I'm neither an employee nor a customer, just someone who was following the project on twitter because it looked very intriguing. I just want to say that the comments on this thread are absolutely ridiculous and I expected better. Does anyone actually think the customers would find out at the last minute? That the company would leave its users without any support? It's baseless speculation and my guess is it's totally wrong. - The company is founded by Blake Mizerany https://twitter.com/bmizerany?lang=en an engineer known for Sinatra and a bunch of other well respected projects. - The users adopting an early stage startup's product are likely friends/former colleagues who are putting personal trust into the team. Does anyone really think nobody got a heads up, or possible support deals while they migrate?
Second, Backplane really looked like great tech https://www.youtube.com/watch?v=43wFJBRTHG0
The customers did find out at the last minute. Weeks notice is last minute.
I think zalmoxes' point was that they may have found out through direct contact from the founders, or a customer-only email 2 weeks ago - rather than just by loading up the homepage today.
> Weeks notice is last minute.
Well, no, it's literally not. It's actually a reasonably long lead time for “going out of business”, which basically no one ever announces before essentially all hope of finding a way to keep the business running is exhausted, which intrinsically means there is little runway left.
Yep, it literally is last minute for a platform product used by others during a time of the year when the developers responsible for finding/building a replacement would otherwise have gone on vacation.

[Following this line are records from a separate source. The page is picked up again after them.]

DFT results

According to r2SCAN+rVV10, monoclinic InEuBS₃ (C2/m, #12) has a ρ of 4.30 g/cm³, an atomization energy per atom of 4.44 eV atom⁻¹ and a D(EF) of 0.14 per eV per atom.
At the DFT (r2SCAN) level, monoclinic Ga₂EuH₈ (C2/m, #12) shows a ρ of 3.65 g/cm³, an E_compound − E_competing phases of 66 meV atom⁻¹ and an atomization energy per atom of 2.59 eV atom⁻¹.
At the DFT (r2SCAN) level, rhombohedral ScCu₃O₆ (R-3m, #166) shows a ρ of 3.79 g/cm³ and an atomization energy per atom of 4.48 eV atom⁻¹.
At the HSEsol level, trigonal ScLuRb₂Cl₆ (P-3m1, #164) shows a ρ of 3.62 g/cm³.
At the DFT (r2SCAN) level, rock-salt CsF shows a ρ of 4.65 g/cm³ and an atomization energy per atom of 3.64 eV atom⁻¹. Experiment gives it a density of 4.65 g/cm³ and a cohesive energy of 164.5 kcal/mol, or 3.567 eV per atom.
At the DFT (r2SCAN) level, double perovskite TiMgGd₂O₆ shows a ρ of 6.95 g/cm³, an E_compound − E_competing phases of -8 meV atom⁻¹ and an atomization energy per atom of 6.68 eV atom⁻¹.
At the DFT (r2SCAN) level, half-Heusler SnCoTa shows a ρ of 11.48 g/cm³, an E_compound − E_competing phases of -110 meV atom⁻¹ and an atomization energy per atom of 5.56 eV atom⁻¹.
According to DFT (r2SCAN), Li3NbTe4 (P-43m) has a ρ of 3.55 g/cm³, an E_compound − E_competing phases of 74 meV atom⁻¹ and an atomization energy per atom of 3.34 eV atom⁻¹.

crystal  space group  theory  energy of a P63/mcm polymorph relative to this structure [eV atom⁻¹]  energy of a P3112 polymorph relative to this structure [eV atom⁻¹]
RuI3  Pmmn, No. 59  rev-vdW-DF2  0.008  0.002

NaSbTe2 in Amm2 (P1 order with 50% unlike pairs) was studied in HSE06, where its computed band gap equals 0.94 eV. Measurements on NaSbTe2 (alloy, Fm-3m) find a band gap of 0.47 eV.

Computed values

With r²SCAN on r²SCAN+rVV10 geometries, we obtain for reacted F2 (split into 2 × F (on Mo)) on Mo(110), with half a layer of O in threefold hollows (2×1) (coverage 0.89 per nm²) (remark: other products may be lower) a work function with the adsorbate of 5.42 eV. Calculations on the cleavage of the Si–Ge bond by aqueous OH⁻ in the SiH(GeH3)F-GeH3 cluster model of SiGe (3 additional explicit water molecules, 1 M etchant, associative mechanism) with ωB97M-V/SMD//B3LYP-D4 (remark: this method missed its lab check; rough, as its top isn't a saddle; ωB97M-V's barriers for Ge and SiGe are far above those from measured etch rates) yield a gas-phase electronic part of the Gibbs energy barrier at 25 °C of -47.3 kJ/mol, a continuum solvation part of the Gibbs energy barrier at 25 °C of 21.2 kJ/mol, a zero-point part of the Gibbs energy barrier at 25 °C of 9.7 kJ/mol, a thermal enthalpy part of the Gibbs energy barrier at 25 °C of -0.4 kJ/mol and an entropic (-TΔS) part of the Gibbs energy barrier at 25 °C of 53.7 kJ/mol.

Simulation summary

crystal  system  functional  remark  V(r = 2 Å) [eV]  V(r = 2.2 Å) [eV]
single gas-phase pair of neutral Li and Al atoms  lowest electronic state found, relative to the separate atoms  scalar-relativistic PBE0  not checked against measurements  0.092  -0.500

First-principles data

Measurements on C12H4N4S3 (Pna21) find a = 7.227, b = 18.902, c = 8.36 Å (173 K, diffraction, on the paper's own axes).
Q: What does r2SCAN+D3(BJ) give for C12H4N4S3 (space group Pna21) (external pressure of 4.5 GPa)?
A: The a is 6.456 Å, the unit cell dimension b is 18.00 Å, the c-axis lattice parameter is 8.081 Å, the theoretical density is 2.124 g/cm^3, the average nearest-neighbor distance ⟨d_NN⟩ is 1.299 Å and the minimum first-shell distance around S is 1.603 Å.

Task: estimate the LAK result for Mg2Pd5Ag3Au2 (space group Cm) (at 7.5 GPa).
Answer: density of electronic states g(E) within roughly 0.4 eV on either side of the Fermi level 0.306 states/eV per atom

Task: estimate the DFT-PBEsol result for Au5Ag4Bi (space group P3m1) (with the lattice vectors of Au5In4Bi).
Answer: density of electronic states g(E) within roughly 0.2 eV on either side of the Fermi level 0.405 states/eV per atom

Task: estimate the DFT (LDA) result for In2AlP3 (space group Cm).
Answer: conduction-band effective mass 0.10 m_0

Q: What does LAK give for BaMgAg2As2O8 (space group P-3) (remark: doubtful)?
A: The harmonic average of the effective mass of holes over crystal directions is 1.937 m_0.

Task: estimate the DFT-r2SCAN result for Sr2LuInTe4 (space group P2/m).
Answer: a 7.820 Å, unit cell dimension b 4.598 Å, c-axis lattice parameter 8.204 Å, theoretical density 5.794 g/cm^3, average nearest-neighbor distance ⟨d_NN⟩ 3.173 Å and angle between the a and c axes of the conventional cell 108.6 degrees

Task: estimate the PET-OMat-S (machine-learned potential) result for Hg5ZnS2Te4 (space group Cm).
Answer: E_form -0.20 eV/atom

Task: estimate the N12 result for Au2GaTe3 (space group Cc).
Answer: E_form -0.13 eV/atom

Task: estimate the DFT-PBEsol result for Pd2Ge2TeSe (space group P21).
Answer: cell volume per atom 19.5 Å³/atom

Q: What does DFT-HSE06 give for Sr2LaNbO6 (space group C2/m)?
A: The cell volume per atom is 15.1 Å³/atom.

Q: What does SCAN+rVV10 give for MgAl2SnO6 (space group P-3m1) (external pressure of 1.5 GPa)?
A: The photon energy at which the absorption coefficient reaches 10 μm⁻¹ is 5.389 eV, the R(589 nm) is 8.894 %, the refractive index n (λ = 589 nm) is 1.842, the k at 589 nm is 0.103, the refractive index n (λ = 193 nm) is 1.983 and the k at 193 nm is 0.313.

Q: What does r2SCAN+D3(BJ) give for C16H8O3 (space group P212121) (remark: doubtful)?
A: The harmonic average of the effective mass of holes over crystal directions is 5.997 m_0.

Q: What does DD-r2SCANH give for C6H7N3OS (space group P21/c)?
A: The calculated direct gap E_g,dir is 4.802 eV.

Q: What does r2SCAN+SOC give for Rh2Au (space group P-3m1)?
A: The density of electronic states g(E) within roughly 0.2 eV on either side of the Fermi level is 1.272 states/eV per atom.

Task: estimate the DFT-r2SCAN result for Zr8In4GaSn3 (space group I4/mmm).
Answer: E_form -0.45 eV/atom

Task: estimate the DFT (LDA) result for Sr2CuO2Cl2 (space group I4/mmm).
Answer: density of electronic states g(E) within roughly 0.2 eV on either side of the Fermi level 0.125 states/eV per atom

If this were a tangible product, a week notice would be fine since it gives customers time to stock up.
> Does anyone actually think the customers would find out at the last minute?
Two weeks notice at a time where people frequently take vacation time is very much "last minute".
> That the company would leave its users without any support?
"It's all gonna stop working on December 29th" does seem to do exactly that.
> I just want to say that the comments on this thread are absolutely ridiculous and I expected better. Does anyone actually think the customers would find out at the last minute? That the company would leave its users without any support? It's baseless speculation and my guess is it's totally wrong.
Well, it's their baseless speculation and your guess, so a level playing field. You can make the same point without baiting other commenters—in fact you just make your point without baiting other commenters, that's how.
It sounds exactly like customers got last minute notice right before the holidays when everything shuts down.
Of all the times they could have chosen to shut down, they chose the absolute worst.
If I still programmed, I would never use this guy's products ever again.